Ki Pro Quad allows camera operators to make decisions at the lens, he adds. It helps facilitate a powerful workflow for 4K, accepting RAW camera output via SDI simultaneously outputting that data via AJA’s Thunderbolt. The recorder also performs de-Bayer processing of the RAW data that can be used to produce on-board Apple ProRes recordings to SSD media. HD, 2K, and 4K ProRes files recorded to removable SSD media may easily be used in a variety of popular non-linear editors. The de-Bayered image produced by the Ki Pro Quad can also be used for 4K monitoring in real time. Scaled or cropped output is also simultaneously available for 2K or HD monitoring via dedicated SDI and HDMI connections.

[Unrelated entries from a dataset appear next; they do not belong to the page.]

Calculations on Ti2WAl3 [Cmmm] with rev-vdW-DF2 yield a density of states within about 0.2 eV of the Fermi level of 0.677 states/eV per atom.
With DFT-HSE06, we obtain for MnFe2Si [Fm-3m] (+0.8% biaxial strain in the (110) plane) a density of states within about 0.2 eV of the Fermi level of 0.332 states/eV per atom, a spin polarisation near the Fermi level of -23.40 % and a largest spin moment on one atom of 3.701 μB.
Calculations on Ru2CuAl [Fm-3m] with LAK yield a density of states within about 0.2 eV of the Fermi level of 1.158 states/eV per atom and a mean Fermi velocity of 3.704 10⁵ m/s.
Calculations on Cr2Ga [I4/mmm] with SCAN yield a density of states within about 0.2 eV of the Fermi level of 0.753 states/eV per atom and a mean Fermi velocity of 3.147 10⁵ m/s.
With r2SCAN+SOC, we obtain for LaPdAl [P-6m2] a density of states within about 0.2 eV of the Fermi level of 0.767 states/eV per atom and a mean Fermi velocity of 4.488 10⁵ m/s.
Calculations on Ga3AsBi2 [I-4m2] (on the lattice of Ga3AsSb2) with DFT-r2SCAN yield a density of states within about 0.2 eV of the Fermi level of 0.021 states/eV per atom.
With r2SCAN+SOC, we obtain for Y3Au2Ga [P4/mmm] (-0.75% uniaxial strain along [100]) a density of states within about 0.2 eV of the Fermi level of 0.525 states/eV per atom, an energy relative to the unstrained cell of 0.189 meV/atom and a uniaxial stress, positive in tension of -0.585 GPa.
Calculations on ScCuZnAl [F-43m] with DFT (LDA) yield a density of states within about 0.2 eV of the Fermi level of 0.279 states/eV per atom and a mean Fermi velocity of 8.161 10⁵ m/s.
Calculations on TaSi3Ge4 [R3m] with optB88-vdW yield a density of states within about 0.2 eV of the Fermi level of 0.526 states/eV per atom.
Calculations on Li2RhIn [F-43m] with DFT-PBEsol yield a density of states within about 0.2 eV of the Fermi level of 0.355 states/eV per atom, a mean Fermi velocity of 7.544 10⁵ m/s, a Drude plasma energy (mean over directions) of 6.110 eV and a resistivity times mean free path, ρλ (mean over directions) of 10.59 10⁻¹⁶ Ω m².
Calculations on Cs2NaWF6 [Fm-3m] with DFT-PBEsol yield a density of states within about 0.2 eV of the Fermi level of 1.608 states/eV per atom, an elastic constant C11 of 66.97 GPa, an elastic constant C12 of 27.30 GPa and an elastic constant C44 of 0.23 GPa.
Calculations on AuBe5-type HfNi5 with rMS-RPBEl (remark: doubtful: the cells may be in different spin or electronic states, so their differences needn't come from the stated change) yield a density of states within about 0.2 eV of the Fermi level of 0.797 states/eV per atom.
With OFR2, we obtain for TiNbAl2 [P4/mmm] a density of states within about 0.2 eV of the Fermi level of 0.594 states/eV per atom and a mean Fermi velocity of 4.781 10⁵ m/s.
With DFT-HSE06, we obtain for LaCuTe [P-6m2] a density of states within about 0.2 eV of the Fermi level of 0.105 states/eV per atom.
With DFT-HSE06, we obtain for NbO [Pm-3m] (+1% uniaxial strain along [111]) a density of states within about 0.2 eV of the Fermi level of 0.233 states/eV per atom, an energy relative to the unstrained cell of 1.340 meV/atom and a uniaxial stress, positive in tension of 3.533 GPa.
With r2SCAN+rVV10, we obtain for SnMoS4 [Cm] (+4.5% biaxial strain in the (100) plane) (remark: doubtful: this method may have relaxed the cell to another structure than the given one) a density of states within about 0.2 eV of the Fermi level of 0.245 states/eV per atom, an energy relative to the unstrained cell of 33.06 meV/atom and a mean in-plane stress, positive in tension of 5.029 GPa.
Calculations on L12 TiAl3 [Pm-3m] (+0.5% uniaxial strain along [110]) with DFT-HSE06 yield a density of states within about 0.2 eV of the Fermi level of 0.493 states/eV per atom, a mean Fermi velocity of 5.839 10⁵ m/s, an energy relative to the unstrained cell of 0.213 meV/atom and a uniaxial stress, positive in tension of 0.914 GPa.
With DFT-r2SCAN, we obtain for In3BNSb3 [R3m] a density of states within about 0.2 eV of the Fermi level of 0.244 states/eV per atom.
With DFT-r2SCAN, we obtain for Au4Zn3 [I4/mmm] a density of states within about 0.2 eV of the Fermi level of 0.279 states/eV per atom.
Calculations on HfZrRu2As2 [P-4m2] with DFT-HSE06 yield a density of states within about 0.2 eV of the Fermi level of 0.892 states/eV per atom, a shear modulus (Hill average) of 52.26 GPa, a Young's modulus (Hill average) of 142.0 GPa, an elastic constant C11 of 229.2 GPa, an elastic constant C12 of 144.6 GPa and an elastic constant C13 of 130.3 GPa.
Calculations on Sc2GeO [P63/mmc] with DFT-HSE06 yield a density of states within about 0.2 eV of the Fermi level of 0.370 states/eV per atom, a shear modulus (Hill average) of 81.70 GPa, a Young's modulus (Hill average) of 202.1 GPa, an elastic constant C11 of 215.3 GPa, an elastic constant C12 of 62.75 GPa and an elastic constant C13 of 88.55 GPa.
Calculations on HfTaNbCu [F-43m] (on the lattice of HfTaNbIr) with DFT (LDA) yield a density of states within about 0.2 eV of the Fermi level of 0.789 states/eV per atom and a mean Fermi velocity of 3.866 10⁵ m/s.
Calculations on Mo2ZrN [Cmmm] (on the lattice of Hf2ZrN) with rMS-RPBEl yield a density of states within about 0.2 eV of the Fermi level of 0.995 states/eV per atom and a mean Fermi velocity of 2.797 10⁵ m/s.
Calculations on Hf3SSe4Te [P3m1] (-0.5% uniaxial strain along [11-20]) with HSE06+D3(BJ) yield a density of states within about 0.2 eV of the Fermi level of 0.120 states/eV per atom, an energy relative to the unstrained cell of 0.227 meV/atom and a uniaxial stress, positive in tension of -0.617 GPa.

“We have been working very closely with Canon Inc. headquarters in Japan to optimize performance between Canon’s upcoming Cinema EOS C500 digital cinema camera and our Ki Pro Quad,” says Rashby. “Ki Pro Quad offers some amazing new ways of working, by creating post-friendly files to removable SSDs, moving the original camera RAW files to a Mac, and allowing 4K monitoring all at the same time.”
AJA Video Systems also announced Ki Pro Rack, which enables recording of high-quality, edit-ready files from camera to edit in a new 1RU rack-mount form factor. Ki Pro Rack uses the same SSD or spinning-disk storage modules as the Ki Pro with recording capacities scaling up to 500 GB.
“The front panel is very familiar to our Ki Pro users already,” says Rashby. “The same layout, the same button configuration, the same main-menu structure; [it’s] very friendly to our customers out there. What’s new [with the Ki Pro Rack] is, it has two media-drive bays and dual-redundant power supplies. [Ki Pro Rack supports a] huge range of activity.”
Ki Pro Rack simplifies the acquisition-to-edit workflow by creating high-quality Apple ProRes 422 or Avid DNxHD files that can be used directly in most standard professional editing systems without the need to import or transcode files.
“Because of all that connectivity and all the ways that you can control,” says Rashby, “it’s just an amazing and flexible box.”
The company is also showing T-TAP, a very small bus-powered device that takes advantage of Thunderbolt connectivity for high-quality 10-bit SD, HD, and 2K output through SDI and HDMI connections. The new adapter enables a simple and unobtrusive way of getting professional video and audio out of any Thunderbolt-enabled Mac system.